The listing that follows must be retyped in full, exactly.
** Available data follows **
First-principles data

ordered CdTe0.75Se0.25 in I-42m, (102) facet
functional: r2SCAN
surface energy: 0.29 J/m2

B3 beryllium telluride
functional: derived from a search for surface states (r2SCAN+rVV10)
share of the crystal's semilocal gap that the face keeps: 85 %

Zr4N5H in I4, (130) facet
functional: r2SCAN
remark: on (130), N next to Zr, H to N
energy of NH3's fragments side by side in r2SCAN: -1.24 eV

YMg2 in Cmcm
functional: r2SCAN
formation energy: -0.09 eV/atom
expt.: YMg2 (P63/mmc): formation enthalpy = -36.01 kJ/mol (calorimetry)

Li2HgSiTe2S2 in C2
functional: r2SCAN
volume: 25.1 Å³/atom

FeAl31O48 in P1
functional: r2SCAN
formation energy: -3.15 eV/atom

K2LaSb4O12Cl in R-3
functional: r2SCAN+rVV10
volume: 16.8 Å³/atom

HfMnAs2 in P3m1, (11-20) facet
functional: r2SCAN
work function: 4.85 eV

RbLi2Sc3O6 in P-3m1
functional: HSE06
calculated band gap: 5.06 eV

Sc3AsTe in Pnma
functional: r2SCAN
net magnetic moment: 0.00 μB/atom

Y5Bi2InS12 in C2/c
functional: HSE06
volume: 25.8 Å³/atom

LuCo4B4 in P4_2/n
functional: r2SCAN
shear modulus: 120 GPa
Young's modulus: 306 GPa

ordered Hg0.25Zn0.75S in Pmn2_1
functional: r2SCAN+rVV10
volume: 20.7 Å³/atom

Pd8Zr27N24 in R32
functional: r2SCAN
formation energy: -1.66 eV/atom

Ba6BiAl(BO3)6 in R-3
functional: r2SCAN+rVV10
bulk modulus: 92 GPa

TaMnAl in Cmcm, (130) surface
functional: r2SCAN
surface energy: 2.33 J/m2

Hf2TaOs4In in P4/mmm
functional: r2SCAN
volume: 16.6 Å³/atom

Cu2Ge3Te2I4 in P-3m1
functional: r2SCAN
volume: 30.0 Å³/atom

YZrGe2 in Amm2
functional: r2SCAN+rVV10
mean energy of a set of vacancies: 1.93 eV

Ga7As5Se3 in P213
functional: r2SCAN+rVV10
shear modulus: 37 GPa
Young's modulus: 92 GPa

ThRu3 in P6_3/mmc
functional: r2SCAN
shear modulus: 61 GPa
Young's modulus: 161 GPa

Pr8CoV3O16(AsO4)4 in Cm
functional: r2SCAN
remark: 4f levels left out
calculated band gap: 1.10 eV

Hf2TiNb4C5 in P3m1
functional: r2SCAN
bulk modulus: 239 GPa

CsCuHfTe3 in Cmcm
functional: HSE06
calculated band gap: 0.32 eV

HfTa2B2C2 in P-6m2
functional: r2SCAN
formation energy: -0.83 eV/atom

BaNiO3 (barium nickelate) in R-3m
functional: r2SCAN+U
volume: 12.9 Å³/atom
expt.: BaNiO3 (P63mc): volume = 13.20 Å³/atom (diffraction)

SbAsTeSeS in P2_1/c
functional: HSE06+D3
volume: 25.8 Å³/atom

Ba4NiO6 in R-3c, (10-11) surface, no spin
functional: r2SCAN+rVV10
surface energy: 1.00 J/m2

BaSc2Se4 in Cmcm
functional: PBEsol
calculated band gap: 0.40 eV

Ni8GeSi7 in P-1, (01-1) surface, no spin
functional: r2SCAN
work function: 4.67 eV

Ni2GeSe in Pmma
functional: r2SCAN+rVV10
shear modulus: 48 GPa
Young's modulus: 128 GPa

Rb2PbBr4 in Pbam
functional: r2SCAN+rVV10
net magnetic moment: 0.00 μB/atom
** End of Available data **
[Problem solution]
First-principles data

ordered CdTe0.75Se0.25 in I-42m, (102) facet
functional: r2SCAN
surface energy: 0.29 J/m2

B3 beryllium telluride
functional: derived from a search for surface states (r2SCAN+rVV10)
share of the crystal's semilocal gap that the face keeps: 85 %

Zr4N5H in I4, (130) facet
functional: r2SCAN
remark: on (130), N next to Zr, H to N
energy of NH3's fragments side by side in r2SCAN: -1.24 eV

YMg2 in Cmcm
functional: r2SCAN
formation energy: -0.09 eV/atom
expt.: YMg2 (P63/mmc): formation enthalpy = -36.01 kJ/mol (calorimetry)

Li2HgSiTe2S2 in C2
functional: r2SCAN
volume: 25.1 Å³/atom

FeAl31O48 in P1
functional: r2SCAN
formation energy: -3.15 eV/atom

K2LaSb4O12Cl in R-3
functional: r2SCAN+rVV10
volume: 16.8 Å³/atom

HfMnAs2 in P3m1, (11-20) facet
functional: r2SCAN
work function: 4.85 eV

RbLi2Sc3O6 in P-3m1
functional: HSE06
calculated band gap: 5.06 eV

Sc3AsTe in Pnma
functional: r2SCAN
net magnetic moment: 0.00 μB/atom

Y5Bi2InS12 in C2/c
functional: HSE06
volume: 25.8 Å³/atom

LuCo4B4 in P4_2/n
functional: r2SCAN
shear modulus: 120 GPa
Young's modulus: 306 GPa

ordered Hg0.25Zn0.75S in Pmn2_1
functional: r2SCAN+rVV10
volume: 20.7 Å³/atom

Pd8Zr27N24 in R32
functional: r2SCAN
formation energy: -1.66 eV/atom

Ba6BiAl(BO3)6 in R-3
functional: r2SCAN+rVV10
bulk modulus: 92 GPa

TaMnAl in Cmcm, (130) surface
functional: r2SCAN
surface energy: 2.33 J/m2

Hf2TaOs4In in P4/mmm
functional: r2SCAN
volume: 16.6 Å³/atom

Cu2Ge3Te2I4 in P-3m1
functional: r2SCAN
volume: 30.0 Å³/atom

YZrGe2 in Amm2
functional: r2SCAN+rVV10
mean energy of a set of vacancies: 1.93 eV

Ga7As5Se3 in P213
functional: r2SCAN+rVV10
shear modulus: 37 GPa
Young's modulus: 92 GPa

ThRu3 in P6_3/mmc
functional: r2SCAN
shear modulus: 61 GPa
Young's modulus: 161 GPa

Pr8CoV3O16(AsO4)4 in Cm
functional: r2SCAN
remark: 4f levels left out
calculated band gap: 1.10 eV

Hf2TiNb4C5 in P3m1
functional: r2SCAN
bulk modulus: 239 GPa

CsCuHfTe3 in Cmcm
functional: HSE06
calculated band gap: 0.32 eV

HfTa2B2C2 in P-6m2
functional: r2SCAN
formation energy: -0.83 eV/atom

BaNiO3 (barium nickelate) in R-3m
functional: r2SCAN+U
volume: 12.9 Å³/atom
expt.: BaNiO3 (P63mc): volume = 13.20 Å³/atom (diffraction)

SbAsTeSeS in P2_1/c
functional: HSE06+D3
volume: 25.8 Å³/atom

Ba4NiO6 in R-3c, (10-11) surface, no spin
functional: r2SCAN+rVV10
surface energy: 1.00 J/m2

BaSc2Se4 in Cmcm
functional: PBEsol
calculated band gap: 0.40 eV

Ni8GeSi7 in P-1, (01-1) surface, no spin
functional: r2SCAN
work function: 4.67 eV

Ni2GeSe in Pmma
functional: r2SCAN+rVV10
shear modulus: 48 GPa
Young's modulus: 128 GPa

Rb2PbBr4 in Pbam
functional: r2SCAN+rVV10
net magnetic moment: 0.00 μB/atom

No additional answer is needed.